The Principle of Consistency in Composite Wholes
Students of music are taught rules of composition, but there is really only one ruling principle in any creative activity: consistency. Consistency manifests as an assured and quasi-organic rhythm of unfoldment, a sustained process of formation or transformation.
      In the last chapter of his excellent book, The Tao of Physics, Fritjof Capra speaks of the recently formulated interpretation of what human beings perceive as matter, the "bootstrap" hypothesis of the Berkeley physicist Geoffrey Chew. According to this bootstrap philosophy, "the universe is seen as a dynamic web of interrelated events. None of the properties of any part of this web is fundamental; they all follow from the properties of the other parts and the overall consistency of their mutual interrelations determines the structure of the entire web." In other words, "nature cannot be reduced to fundamental entities, such as elementary particles or fundamental fields. It has to be understood entirely through its self-consistency."(1)
      While it is impossible to detail here how such a theory of reality can be related to the wholeness of musical space and the principle of the interpenetration of sonic vibrations within holistic resonances based on dissonant harmony, the implications of such a view necessarily affect all fields of human activity, music included. Capra mentions Joseph Needham's study of the essential concepts of the Taoist philosophy in China and quotes him as saying that "the harmonic cooperation of all beings arose, not from the orders of a superior authority external to themselves, but from the fact that they were all parts of a hierarchy of wholes forming a cosmic pattern, and what they obeyed were the internal dictates of their own nature [italics mine] . . . The Chinese did not even have a word corresponding to the classical Western idea of a law of nature."(2) Capra further states that in the most recently developed kind of physics "self-consistency is the essence of all laws of nature" and that "in a universe which is an inseparable whole and where all forms are fluid and ever-changing there is no room for any fixed fundamental entity."

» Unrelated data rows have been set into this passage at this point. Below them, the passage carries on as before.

DFT results

We ran hybrid DFT (HSE06) on the (100) face of ramsdellite titanium dioxide (d_slab = 14.1 Å) and found that its calculated direct gap Eg,dir is 4.427 eV. When bulk TiO2 (anatase, I41/amd) is measured, the smallest direct gap is 3.5 eV.

When V_Cd (q = 0) (site 3 of 5) in ordered CdS0.2Te0.8 (Cm) (30-atom simulation cell) is calculated with DFT-PBEsol (remark: doubtful), the total magnetic moment per cell is 0.113 μ_B and the largest local magnetic moment (spin contribution) is 0.019 μ_B.

We ran DFT-PBEsol on the (11-20) surface of NiF3 (R-3) (7.2 Å film) and found that its average nearest-neighbor distance is 1.797 Å, its film thickness measured between the outermost atomic centers is 6.945 Å and its minimum interatomic distance is 1.721 Å.

We ran DFT (r2SCAN) on Bi substituting for As in CdAs2 (I4122) (1 in 16) and found that its energy of substitution is 0.50 eV.

When Sc2InGa4AlAs8 (Pm) is calculated with DFT (r2SCAN), the hole effective mass mh* harmonically averaged over directions is 0.263 m₀ and the mixing energy relative to In3Ga4AlAs8 and Sc3Ga4AlAs8 in the Pm structure is 6.747 meV atom⁻¹.

We ran hybrid DFT (HSE06) on ordered Sn0.125Ge0.125Si0.75 (P3m1) and found that its calculated widest band gap in the vicinity of the Fermi level is 0.437 eV and its calculated energy of the lowest unoccupied state relative to the highest occupied state is 0.437 eV.

We ran hybrid DFT (HSE06) on Ar_i (q = 0) in SrPtPoO6 (P312) (27-atom host supercell, chemical potentials taken from the elemental phases) and found that its formation energy is 2.82 eV.

When the (010) face of KNaTl2O2 (Cm) (d_slab = 7.1 Å) is calculated with SOGGA, the electron affinity χ is 2.19 eV.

Calculated properties

| crystal | symmetry | system | measured | method | remark | result |
|---|---|---|---|---|---|---|
| Pr5Si4 | P41212 | - | density = 5.829 g/cm³ (X-ray) | DFT (r2SCAN) | - | crystallographic density D_x 5.56 g/cc; energy relative to the most stable decomposition products -1 meV per atom; density of states at the Fermi level 0.69 per eV per atom |
| Th3P4-type La₃S₄ | - | - | superconducting temperature = 8.2 K (Th3P4 type) | isotropic Eliashberg theory in PBEsol | - | T_c (isotropic Migdal–Eliashberg) 13.1 K |
| BiGaS₃ | #11 | - | - | Boltzmann equation in r²SCAN+rVV10 | - | r2SCAN BTE coherent share of κ_lat at room temperature 4.06 %; ratio of κ_L in the most conductive direction to that in the least conductive at room temperature (Boltzmann transport, r²SCAN) 6.72; mean relative phonon linewidth at room temperature (BTE, r2SCAN) 2.77 %; mean κ_lat at room temperature obtained by solving the phonon Boltzmann equation with r2SCAN force constants 3.17 W/m-K |
| Mg4VO5 | I4/m | temperature: 300, grain: 20, mass of: V, mass: 24.3 | - | Boltzmann equation in r²SCAN+U, with V's mass set to 24.3 | without scattering by spins | b-axis κ_L at room temperature (r2SCAN+U, phonon BTE, one element's mass altered) 39.17 W/m-K; κ_ph ∥ c (300 K, phonon BTE, r2SCAN+U, mass of one atomic species changed) 37.87 W/m-K; average lattice thermal conductivity for a grain size of 20 nm at room temperature (BTE, r2SCAN+U, atomic mass of one element changed) 12.94 W/m-K |
| CaPdBi₂ | #129 | temperature: 300 | - | PET-OMAD, anharmonic (SCPH), static frequency at 300 K, on a structure that the potential relaxed and DFT didn't | - | static ω(Γ) of the lowest optical branch at room temperature (SCPH, MLIP) 30 cm⁻¹ |
| HfZr₂Ge₂ | #127 | - | - | DFT (r2SCAN) | - | crystallographic density D_x 8.73 g/cc; energy relative to the most stable decomposition products -6 meV per atom; cohesive energy 5.96 eV/atom; density of states at the Fermi level 0.72 per eV per atom |
| NdRhGe₃ | #107 | - | - | DFT (r2SCAN) | - | clean-limit coherence length (r2SCAN) 1617 nm; clean-limit London penetration depth (r2SCAN) 57 nm; twice the first moment of the Eliashberg function α²F(ω) 118 meV²; logarithmic average phonon frequency ω_log in r2SCAN 13.8 meV |
| TmMn₆Sn₆ | #191 | - | - | r²SCAN+DMFT at 600 K with a fixed double counting | - | relative resistivity variation (assumed scattering rate 1/τ → 0.1/τ) 1 %; electronic thermal conductivity κ_e in the paramagnetic state at 600 K from DMFT 6.5 W/m-K |
| LiSc₄O₅ | #87 | - | - | DFT (r2SCAN) | - | average volume per atom 10 Å3/atom |
| tetraarsenic pentasulfide | #11 | - | - | r²SCAN+rVV10 | - | magnetization M 0.0 Bohr magnetons per atom |
| Hf₃AlC₂ MAX phase | - | - | - | the bands' velocities (r²SCAN, with PBEsol's spin-orbit correction) | - | plasma energy ħω_p (r2SCAN) 3.56 eV |
| ordered CdGe₀.₅Si₀.₅P₂ | #82 | temperature: 900, bands: hse06, carriers: holes, doping: 19 | - | AMSET without the carriers' screening of phonons (r²SCAN's bands fitted to HSE06's, with spin-orbit coupling) | - | AMSET hole drift mobility at T = 900 K 25 cm²/Vs; hole mobility μ_h at 900 K along the second-highest-mobility axis (AMSET) 23 cm²/Vs; Fröhlich scattering fraction for holes in the impurity-free crystal at 900 K 91 %; intrinsic hole–polar-phonon scattering rate at 900 K 90.5 per ps; AMSET carrier mobility at a p-type doping level of 10¹⁹ cm⁻³ and T = 900 K 20 cm²/Vs; σ (p = 10¹⁹ cm⁻³, 900 K, AMSET) 31 S/cm |
| TiWCu | #129 | - | - | Meep, on r²SCAN | - | dense L/S contrast of the mask 91.1 %; mask ΔBF between two pitches 9.9 nm |
| Mg₃₀MnCrO₃₂ | #123 | - | - | r²SCAN+U | the magnetic order is undecided | magnetization M 0.1 Bohr magnetons per atom |
| FeV₂O₆ | #2 | - | FeV2O6 (phase not stated): formation enthalpy = -1899 kJ/mol, or -2.187 eV/atom (298 K) | r²SCAN+U | - | enthalpy of formation -2.2 eV/atom |
| Pd₃AgBi(101) surface | #11 | - | - | DFT (PBEsol) | - | γ_surf 1.2 J m-2 |
| Ti₃ZnO | #221 | - | - | DFT (r2SCAN) | - | average volume per atom 14 Å3/atom |
| monoclinic Cr₃Se₄ | #12 | - | - | DFT (r2SCAN) | - | photon-energy span of the hyperbolic band 0.00 eV; C* 4; lightness L* 59; a* (+ red, − green) 3; b* color value (+ yellow, − blue) -3; lowest principal plasma energy 1.39 eV |
| Ni₅Ge₃ | #15 | - | - | r²SCAN, for the best-conducting or the mean polarisation | above a zero of ε1 at 2.52 eV that is too damped to count | energy of the first plasmon for the polarisation of highest conductivity or averaged over polarisations 18.17 eV |
| Ag2ZnSnS4 | I-42m | - | - | Boltzmann equation in r²SCAN | - | r2SCAN BTE coherent share of κ_lat at room temperature 9.48 %; ratio of κ_L in the most conductive direction to that in the least conductive at room temperature (Boltzmann transport, r²SCAN) 1.87; lowest principal lattice thermal conductivity at room temperature from the phonon Boltzmann equation with r2SCAN force constants 0.84 W/m-K; mean relative phonon linewidth at room temperature (r2SCAN) 4.0 %; mean κ_lat at room temperature obtained by solving the phonon Boltzmann equation with r2SCAN force constants 1.33 W/m-K |
| AgAsO₂ | #5 | - | - | a fit to the RPA's screening (on r²SCAN's bands) | - | range-separation parameter μ 1.32 Å⁻¹ |
| CaPr2In3 | P4/mmm | - | - | DFT (r2SCAN) | 4f moments left out | magnetization M 0.0 Bohr magnetons per atom |
| BiMn₂O₆ | #162 | temperature: 300 | - | hybrid DFT (HSE06) | - | proportion of heat-carrying phonon scattering due to 4-phonon interactions at room temperature (Peierls-Boltzmann equation, HSE06 hybrid functional) 10.5 %; phonon mean free path at 50% cumulative lattice thermal conductivity at room temperature (BTE, HSE06) 23.5 nm |
| Mg₅Rh₂ | #194 | - | - | DFT (PBEsol) | - | calculated band gap 0.0 eV |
Computed values

Ag4CuI4Br [I4, tetragonal] / r2SCAN meta-GGA / electronic dielectric permittivity ε_el (r2SCAN meta-GGA): 6.70
Rb2NaBiBr6 [Fm-3m, cubic] / r2SCAN meta-GGA / electronic dielectric permittivity ε_el (r2SCAN meta-GGA): 3.24
PbGe2S4 [Ama2, orthorhombic] / r2SCAN meta-GGA / electronic dielectric permittivity ε_el (r2SCAN meta-GGA): 7.92
In3I2Cl [C2/m] / r2SCAN meta-GGA / electronic dielectric permittivity ε_el (r2SCAN meta-GGA): 8.14
LiSb(CO3)2 [R-3] / r2SCAN meta-GGA / electronic dielectric permittivity ε_el (r2SCAN meta-GGA): 3.90
LiAg2IBr2 [I-4m2, tetragonal] / r2SCAN meta-GGA / electronic dielectric permittivity ε_el (r2SCAN meta-GGA): 3.82
orthorhombic BaI2 [Pnma, orthorhombic] / r2SCAN meta-GGA / electronic dielectric permittivity ε_el (r2SCAN meta-GGA): 4.09
TlTcO4 [I41/a] / r2SCAN meta-GGA / electronic dielectric permittivity ε_el (r2SCAN meta-GGA): 4.26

      This "fluid and ever-changing" world is the world of music — music freed from the intellectual and formalistic constraints of the classical theory of tonality which, significantly, became set during the century in which the concepts of Newton and Descartes crystallized the modern scientific attitude — at least until Einstein, Dirac, and Heisenberg. The solid atoms which for Newtonian physics constituted the foundation of matter — and the indestructible monads Leibnitz postulated during the same period — correspond in their abstractness to the precise musical notes of classical European music moving according to definite rules within the rigidly defined yet essentially empty space of a musical score. The score features musical staves with set lines establishing equally set intervals; equally unyielding bars establish strong and weak beats dominated by the metronomic time of simple rhythms. Even the melodies have to last a set number of bars.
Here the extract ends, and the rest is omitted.